▶ [SUPPLIED PASSAGE]
A lot of people are scared of dying and rightly so but its inventible, were all going to die one day so why live in fear? It’s time we talk about dying more openly and please use this blog as a direction to let someone know what you would want to happen after you die, weather that be a set funeral idea, who you would want to leave things to, even if you don’t own much it maybe a simple jumper or teddy that you would want someone to have. The only thing that does concern me is how my family would cope. I have thought about my own death a few times since losing my mum but this was more of a ‘how would my family cope’ rather than what I would actually want at my funeral etc.
So, I thought it was time to share a couple of things I would like at my funeral.
· I would like the service to be a celebration of life, I want people to smile and even laugh at stories being told. I would like a fun positive atmosphere, all family tensions put aside just a celebration.
· I would like people to wear something green! (My family would already know this as everything I own is green, even had a lime green bedroom wall most of my life).
· I would want everyone to be invited, everyone that may have impacted my life or me impact there’s, family, friends, school friends, Uni friends, old friends, basically an open invite to all.
· I would like a plain coffin with a pack of sharpies next to it – I would like everyone to write a message on the coffin. Kind of like a final goodbye maybe they feel they couldn’t say this to anyone else, maybe it’s something they have always wanted to tell me.
· I would like to be cremated and my ashes taken on holiday and sprinkled in the sea, because travelling is a passion and the beach is when I feel my happiest.
· I would like a speech/reading from my auntie, my sister and my best friend.

▶ [WHAT THIS TASK INVOLVES] According to the blog post on funeral wishes, what color does the writer want people to wear at the funeral?

▶ [DATA SEGMENT]
formula  symmetry  case  method  remark  total magnetic moment per atom [μB/atom]  expt.
orthorhombic NiPdPtFe  Pmmm, orthorhombic  -  GGA-PBEsol  -  1.19  -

▶ [ANSWER] Green.